If it is true that a certain task is dominated by the most appropriate (i.e., most reliable) sensory modality or that certain tasks are more appropriate to be solved within a certain modality respectively (Freides, 1974; O’Connor & Hermelin, 1972; Welch & Warren, 1980), participants’ perception should be dominated by the auditory stimuli within our experimental setting. Consequently, as we chose a temporal precision task, we generally expected participants to perform better in the auditory than in the visual condition. In terms of the audiovisual condition, the MAH would predict that the most appropriate modality (i.e., here audition) attracts more attention than the less appropriate modality (i.e., here vision), resulting in a lower sensory impact of the visual modality for successful task solution (cf. Wada et al., 2003).

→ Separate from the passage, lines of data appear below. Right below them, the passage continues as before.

DFT results

Q: What does HSE give for orthorhombic MoPd3 (space group No. 25) (remark: doubtful: it includes the strain energy of another functional's geometry)?
A: The heat of formation is 0.0 eV atom⁻¹.

Task: estimate the GGA-PBEsol result for tetragonal CoSc2 (space group No. 140).
Answer: heat of formation -0.3 eV atom⁻¹
When it is measured, the formation enthalpy is -80.2 kJ/mol (give or take 0.02, by direct synthesis calorimetry).

Q: What does GGA-PBEsol give for orthorhombic Cs4Au2PBi (space group No. 38)?
A: The heat of formation is -0.4 eV atom⁻¹.

Q: What does GGA-PBEsol give for monoclinic MgCd2ZnSO3 (space group No. 6)?
A: The heat of formation is -1.4 eV atom⁻¹.

Task: estimate the OFR2 result for B19 VPt (space group Pmma).
Answer: heat of formation -0.6 eV atom⁻¹

Q: What does mBEEF give for BaZn2SiGe (space group Imm2)?
A: The heat of formation is -0.2 eV atom⁻¹.

Task: estimate the LAK result for hexagonal Pd3Pt3GeSi2 (space group No. 174).
Answer: heat of formation -0.6 eV atom⁻¹

Task: estimate the GGA-PBEsol result for tetragonal Ni2Cu2Al (space group No. 139).
Answer: heat of formation -0.3 eV atom⁻¹

Task: estimate the PET-OMat-S (machine-learned potential) result for hexagonal MgLaZn (space group No. 189).
Answer: heat of formation -0.3 eV atom⁻¹

Q: What does HSE give for hexagonal TiPtGe (space group No. 186)?
A: The heat of formation is -0.9 eV atom⁻¹.

Task: estimate the N12 result for monoclinic Hg2Ge2P3As (space group No. 5).
Answer: heat of formation 0.0 eV atom⁻¹

Task: estimate the DFT-LDA result for CaAg5 (space group F-43m) (remark: doubtful: it includes the strain energy of another functional's geometry).
Answer: heat of formation -0.1 eV atom⁻¹

Q: What does HSE give for orthorhombic Ga3AlAs2Sb2 (space group No. 35) (remark: doubtful: it includes the strain energy of another functional's geometry)?
A: The heat of formation is -0.3 eV atom⁻¹.

Q: What does PET-OMat-S (machine-learned potential) give for rhombohedral MgCd4Se2Te3 (space group No. 160)?
A: The heat of formation is -0.6 eV atom⁻¹.

Q: What does GGA-PBEsol give for Ga3AlBP5 (space group R3m)?
A: The heat of formation is -0.3 eV atom⁻¹.

Task: estimate the SevenNet-l3i5 (machine-learned potential) result for monoclinic ScCuSnS3 (space group No. 11).
Answer: heat of formation -1.0 eV atom⁻¹

Q: What does HSE give for NiAs-type AuSn (remark: doubtful: it includes the strain energy of another functional's geometry)?
A: The heat of formation is -0.1 eV atom⁻¹.
Experiment gives it a formation enthalpy of -30.51 kJ/mol (273 K, liquid-metal solution calorimetry).

Q: What does RPA@r²SCAN give for SrAuP (space group P-6m2)?
A: The heat of formation is -0.9 eV atom⁻¹.

Task: estimate the r²SCAN result for hexagonal Zr2GaN (space group No. 194).
Answer: heat of formation -1.3 eV atom⁻¹

Task: estimate the r²SCAN result for hexagonal FeNi5 (space group No. 187).
Answer: heat of formation 0.0 eV atom⁻¹

Q: What does DFT-LDA give for Rb2LaBiSe4 (space group P2/m) (remark: doubtful: it includes the strain energy of another functional's geometry)?
A: The heat of formation is -1.3 eV atom⁻¹.

Task: estimate the r²SCAN+D3(BJ)-ATM result for cubic Sr4In6O12Te (space group No. 217) (remark: doubtful: it includes the strain energy of another functional's geometry).
Answer: heat of formation -2.0 eV atom⁻¹

Q: What does WC give for cubic Ba4Ag (space group No. 221)?
A: The heat of formation is 0.0 eV atom⁻¹.

Q: What does HSE give for tetragonal Y2Ag3AuIn2 (space group No. 115)?
A: The heat of formation is -0.5 eV atom⁻¹.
Y3LuNi4Sb4 (P-43m)
functional: PBEsol
volume: 20.3 Å³ per atom

strontium ruthenium arsenide SrRu₂As₂ (#139)
functional: PET-OMat-S (machine-learned potential)
volume: 20.2 Å³ per atom

LaB2O4Cl (P-1)
functional: r2SCAN
volume: 13.5 Å³ per atom
experimental value: volume 13.53 Å³/atom (diffraction)

PaSO (F-43m)
functional: r2SCAN
volume: 18.2 Å³ per atom

cubic palladium diselenide
functional: PET-OMAD-S (machine-learned potential)
volume: 19.4 Å³ per atom
experimental value: PdSe2 (Pbca): volume 21.20 Å³/atom (diffraction)

omega-phase titanium
functional: PBE
volume: 17.1 Å³ per atom
experimental value: Ti (P63/mmc): volume 17.66 Å³/atom (diffraction)

lead titanium tin oxide Pb₂TiSnO₆ (#99)
functional: MACE-MPA-0 (machine-learned potential)
volume: 13.6 Å³ per atom

Al3GaN2As2 (Cmm2)
functional: PBE
volume: 16.3 Å³ per atom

Task: estimate the GGA-PBEsol result for MgPb3SnTe5 (space group R3m).
Answer: E_f -0.44 eV atom⁻¹

Q: What does RPA@r²SCAN give for CaAl2S4 (space group I422)?
A: The E_f is -1.74 eV atom⁻¹.

Task: estimate the r²SCAN result for GeO6Sr2Ti (space group Fm-3m).
Answer: E_f -2.98 eV atom⁻¹

Task: estimate the optB88-vdW result for AgAu5Zn4 (space group C2/m) (remark: doubtful: it includes the strain energy of another functional's geometry).
Answer: E_f -0.14 eV atom⁻¹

According to Hass et al. (2012, p. 6), “in its most extreme form”, the MAH predicts that only the most appropriate modality might add to participants’ performance while the input from the less appropriate modality is fully neglected. If true, participants’ accuracy and variability should not differ between the auditory and the audiovisual condition. Additionally, bearing in mind that an increasing temporal task complexity might lead to a more pronounced effect of modality appropriateness (cf. Welch & Warren, 1980), the difference between the auditory (or even audiovisual) and the visual condition is predicted to be larger in variable than in constant ISI configurations.
Method
Participants
Based on an estimated effect size of ηp² = .20, which is consistent with similar studies (e.g., Glenberg & Jona, 1991), a power analysis conducted in GPower (Version 3.1) resulted in a sample size of 34 participants. Considering the possibility of participant drop out, we recruited 40 participants (Mage = 25.7 years, SDage = 3.9 years; 15 male, 25 female) who volunteered to take part in the experiment. All participants had normal or corrected-to-normal hearing as well as vision (both based on self-report) and provided informed consent prior to experimentation. The study design was approved by the ethics committee of the Faculty of Social and Behavioral Sciences of Friedrich Schiller University Jena (FSV 21/026).
Apparatus
The experiment was conducted on a desktop computer (Fujitsu Celsius M740, Fujitsu Technology Solutions GmbH, Tokyo, Japan) using a 24″ screen with a refreshing rate of 60 Hz (Fujitsu P24W-7, Fujitsu Technology Solutions GmbH, Tokyo, Japan) and a wired keyboard (Fujitsu KBPC PX ECO, Fujitsu Technology Solutions GmbH, Tokyo, Japan). For the presentation of the auditory stimuli, we used over-ear headphones (Sony MDR-ZX110, Sony Corporation, Tokyo, Japan). The experiment was created using the PsychoPy3 interface (Version 2021.1.4.; cf. Peirce et al., 2019; see https://osf.io/ycf2s/?view_only=f0117e75e44c49adafa448c4eb872630).
Stimuli
The current experiment comprised three conditions with different stimuli setups (see Figure 1). Within each condition, eight stimuli were presented sequentially, thereby generating a rhythmical pattern. The design of our stimulus material (e.g., number of stimuli per pattern, variations in terms of ISI, stimulus appearance) was based on Sarrazin et al. (2004, 2007). With respect to our experimental purpose, however, we made some necessary adjustments: For the visual condition, a flashing white circle with a diameter of 9.6 cm was presented in the center of the screen. For the auditory condition, we used a sound with a frequency of 440 Hz. Within the audiovisual condition, the visual and auditory stimuli were presented simultaneously. Independent of condition, each stimulus was presented for 83 ms (i.e., stimulus duration of five frames). To implement different ISI types (cf. Sarrazin et al., 2004, 2007), the experimental stimuli were either shown with constant (i.e., equal intervals between stimuli) or variable (i.e., different intervals between stimuli) ISIs. In general, ISIs were defined as the intervals between the offset of one stimulus and the onset of the next stimulus. Similar to the experiments by Sarrazin et al. (2004, 2007), the ISIs varied between 278 and 795 ms (i.e., 12–43 frames). As far as possible, the duration of variable ISI combinations was matched to the duration of constant ISI combinations except for the shortest (278 ms) and longest (795 ms) ISIs as no other combination was capable to create the same duration. In sum, this resulted in 32 constant and 32 variable ISI configurations, which were included in all three experimental conditions. A more detailed illustration of the ISI setup can be found in the Supplemental Material.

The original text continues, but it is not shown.